In the same sense that a milling machine can make its own cutter, the apparatus according to the present invention can make its own mask. For example, in order to construct a square transparent precision aperture of 0.001 inch across the flats, a film is exposed by using a mask having a considerably larger aperture of known width, for example, 0.125 inch. Then, two sets of parallel lines are constructed as shown in FIG. 8. That is, one of the lines is exposed on the film by moving the table along the X axis and then the table is spaced so that the other parallel line 115 is constructed allowing a space of 0.001 inch between the two lines 115. The process is then repeated by moving the table along the Y axis to construct the two parallel lines 116 spaced precisely at 0.001 inch apart and at 90 to the parallel lines 115. When the film is developed, a negative is made which defines a precision square of 0.001 inch between the lines and which negative can be easily converted into an opaque mask with a 0.001 inch square transparent aperture by simply blocking out the remaining unexposed portion of the mask. By using the process and apparatus of the invention to construct the mask, a microscope will show that the edges of the aperture are perfectly straight and smooth without any burrs or roughness and the corners are distinct. It is also to be understood, however, that the mask may be made from other materials in addition to film, as for example, metal or opaque glass having a transparent aperture which is intended to include an actual opening.
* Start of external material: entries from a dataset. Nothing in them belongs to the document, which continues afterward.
Computed values

NbZr₃O₈ (space group I4/mmm); r2SCAN; ρ 6.331 g cm⁻³; average distance from each atom to its closest neighbor 2.179 Å; lattice constant a 5.063 Å; unit cell dimension c 10.12 Å; avg. NN distance at the Nb site (8 neighbors) 2.173 Å
NbPtS₄ (space group P2/m), on the lattice of NbPtSe4; r²SCAN+D3(BJ); average distance from each atom to its closest neighbor 2.445 Å; avg. NN distance at the S site (3 neighbors) 2.470 Å
CaPbZr₂O₆ (space group I4̄2m); revTPSS; directionally averaged hole effective mass (harmonic mean) 1.249 m_e
V₃Ga (space group P6₃/mmc); SevenNet-0 (machine-learned potential); ΔHf -0.1 eV atom⁻¹
BaSr₂Ti₃O₉ (space group P3̄m1), -1% biaxial strain in the (0001) plane; rigid-ion Morse (force field); strain energy Es 2.988 meV atom⁻¹; average of the two in-plane principal stresses (tension taken as positive) -3.951 GPa
ordered PbHf₀.₅Ti₀.₅O₃ (space group Fm3̄m), -0.75% biaxial strain in the (001) plane; PBEsol; atomic volume 13 Å³/atom
SrAl2SnO6 (space group R32); SevenNet-0 (machine-learned potential); atomic volume 11 Å³/atom
CsCeO₂ (space group P4/mmm), +2% uniaxial strain along [001]; r2SCAN; computed band gap 0.0 eV
LiInTe₂ (space group R3m); PBE; compression modulus 21 GPa
Cu₂HgTiS₄ (space group I4̄2m); PBEsol; atomic volume 20 Å³/atom
K₃TeF (space group Pm3̄m), +2.4% biaxial strain in the (001) plane; PBE+D3(BJ); directionally averaged hole effective mass (harmonic mean) 0.674 m_e; strain energy Es 5.246 meV atom⁻¹; average of the two in-plane principal stresses (tension taken as positive) 1.142 GPa
TiCoSi (space group P6̄2m), +1% biaxial strain in the (0001) plane; r2SCAN; atomic volume 13 Å³/atom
DFT results

## Tl2Pb2OsO6 (C2/m)
r2SCAN meta-GGA results
enthalpy of formation: -1.0 eV/atom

Formula & Symmetry & Theory & Bulk modulus B$_{0}$ [GPa] & expt. \\
\hline
Co$_{2}$Ni$_{6}$Cu$_{2}$H$_{5}$ & Cmmm & DFT-r2SCAN & 191 & - \\
LiTiCoGe & F$\bar{4}$3m & DFT-r2SCAN & 151 & - \\
Cr3W2O10 & P42nm & r2SCAN+U & 239 & - \\
CrNb$_{15}$O$_{13}$ & P4/mmm & DFT-r2SCAN & 236 & - \\
Mg$_{5}$ZnTi$_{4}$V$_{2}$N$_{12}$ & C2/m & DFT-r2SCAN & 193 & - \\
Fe$_{11}$O$_{16}$ & R$\bar{3}$m & r2SCAN+U & 178 & - \\
Mg$_{3}$Mo$_{2}$O$_{6}$ & C2/c & r2SCAN+U & 146 & - \\
orthorhombic LaFeO$_{3}$ & Pnma & DFT-r2SCAN & 175 & bulk modulus = 175 GPa (powder, 110 K, high-pressure neutron diffraction to 6.4 GPa) \\
Ti$_{7}$Mn$_{8}$AlH$_{2}$ & P4/mmm & DFT-r2SCAN & 63 & - \\
Ca$_{4}$V$_{3}$O$_{7}$ & R$\bar{3}$ & r2SCAN+U & 142 & - \\
Cr$_{3}$Co$_{7}$Ga$_{6}$ & R$\bar{3}$m & DFT-r2SCAN & 172 & - \\
Fe5ZnN2 & Cmmm & DFT-r2SCAN & 192 & - \\
TiTa$_{3}$O$_{6}$ & R$\bar{3}$ & r2SCAN+U+rVV10 & 175 & - \\
Sr$_{3}$Cu$_{2}$Tc$_{3}$O$_{10}$ & P1 & r2SCAN+U & 172 & - \\
FeB$_{3}$ & P$\bar{6}$m2 & DFT-r2SCAN & 236 & - \\
SrSn$_{4}$ & R$\bar{3}$m & r2SCAN+rVV10 & 41 & - \\
wurtzite MnO & P63mc & r2SCAN+U & 117 & MnO (rock salt, Fm-3m): bulk modulus = 149.22 GPa (280 K, isothermal, pulse ultrasonics) \\
SrCuO$_{2}$ & Cmcm & r2SCAN+U & 101 & - \\
AuPO$_{3}$ & Pnna & DFT-r2SCAN & 23 & - \\
AuCu3-type LaSn$_{3}$ & - & DFT-r2SCAN & 59 & bulk modulus = 51.5 GPa (295 K, from elastic constants of the neutron phonon dispersion) \\
Cs$_{2}$Rb$_{6}$AuTl$_{6}$In$_{5}$ & R$\bar{3}$ & r2SCAN+rVV10 & 14 & - \\
Sr$_{2}$La$_{2}$NiTa$_{2}$N$_{7}$ & Immm & DFT-PBEsol & 119 & - \\
ScNiCuAl & F$\bar{4}$3m & DFT-r2SCAN & 130 & - \\
Cd$_{3}$Mn$_{5}$O$_{8}$ & I$\bar{4}$3m & r2SCAN+U & 114 & - \\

First-principles data

formula	system	theory	remark	ΔBE(Hf 4f7/2) vs. the substrate peak [eV]
fluorinated monoclinic HfO2(-111), with 18.3 F per nm²	Hf atom (in HfI3; bonded to 3 I, and to 3 F of the surface) of reacted HfI4 (split into HfI3 (on F) and I (on Hf)), coverage 0.76 per nm²	PBEsol ΔSCF on r²SCAN+rVV10 geometries	its lab check passed, but had no case like this; the surface is metastable, as it has a lower form; other products may be lower; less sure for a transition metal in a compound	-0.62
| compound | symmetry | case | method | remark | result | observed |
|---|---|---|---|---|---|---|
| MgCuP | P63mc, No. 186 | - | OFR2 | - | mean atomic volume 14.7 Å^3/atom | - |
| Mg2CoZn2Cu | C2/m | - | DFT-r2SCAN | - | average DOS within approximately ±0.4 eV of the Fermi level 0.435 states/eV per atom; max. Γ phonon freq. (computed cell) 313.7 cm-1; mixing energy relative to Mg2CoZn3 and Mg2CoCu3 in the R-3m structure -28.82 meV per atom | - |
| AcGaF6 | R-3m | at 8 GPa | PET-MAD-S 1.6+D3(BJ) (machine-learned potential) | without LO-TO splitting | top zone-centre optical mode 652 cm-1 | - |
| BaRhIrSn2 | I-4m2, No. 119 | - | r²SCAN+rVV10+SOC | - | formation energy per atom -0.57 eV/atom | - |
| CoGe2 | Cmce, No. 64 | shear strain of +1.8% between the [001] and [100] directions | DFT-r2SCAN | without LO-TO splitting | top zone-centre optical mode 294 cm-1 | - |
| BaCaO2 | P63/mmc, No. 194 | - | DFT-HSE06 | - | B0 90 GPa | - |
| chalcopyrite CdSnAs2 | I-42d | -0.8% biaxial strain in the (110) plane | DFT-r2SCAN | - | strain energy Es 1.164 meV per atom; average of the two in-plane principal stresses (tension taken as positive) -0.825 GPa | - |
| In4SeS3 | Cm, No. 8 | - | r²SCAN+D3(BJ) | - | lowest ω_opt(Γ) (< 0 if imaginary) 45.81 cm-1 | - |
| SrAgSb | P63/mmc | - | DFT-HSE06 | doubtful: differences from other cells or methods may come from unequal k-meshes, smearings or other settings | theoretical minimum direct energy gap 0.979 eV | - |
| In2STe2 | Cc | - | DFT-PBEsol | - | max. Γ phonon freq. (computed cell) 321.6 cm-1 | - |
| zinc-blende MgSe | F-43m, No. 216 | - | DD-r²SCANH | - | theoretical energy gap 4.47 eV | band gap 4.0 eV (zincblende) |
| ZrPtS3Te | P3m1, No. 156 | -0.5% (0001) biaxial strain | HSEsol+SOC | - | theoretical energy gap 0.45 eV | - |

It thus becomes apparent that the process and apparatus according to the present invention provide a method of precise dimension according to a predetermined pattern. The lines are made with such accuracy that when viewed under a microscope, the edges of each line are clear and distinct in addition to being perfectly smooth. Furthermore, lines of extremely small uniform width can be constructed and can be precisely arranged and spaced with one another according to predetermined distances to such an extent that the width of each line must be considered to result in precision spacing of the lines. It is to be further understood that while the electric motors 17, 18 and 19 may be controlled by a timer to determine the rotary and linear movements of the table 25, it is possible to control the movements of the table through an automatic system, for example, a programmed computer tape which controls the motors.

An important feature of the present invention results from the fact that the original art work may be constructed at an extremely small scale whereby photographic reduction is not necessary, or at most, only a small reduction is necessary, as for example, in the nature of 10 or below, to convert the art work into microminiature patterns or masks. These resulting sharp and distinct masks are ideally suited for making integrated circuits and other microminiature devices. Furthermore, by eliminating the necessity for making the original art work at several hundred times enlargement of the final product, expensive microphotography cameras are eliminated.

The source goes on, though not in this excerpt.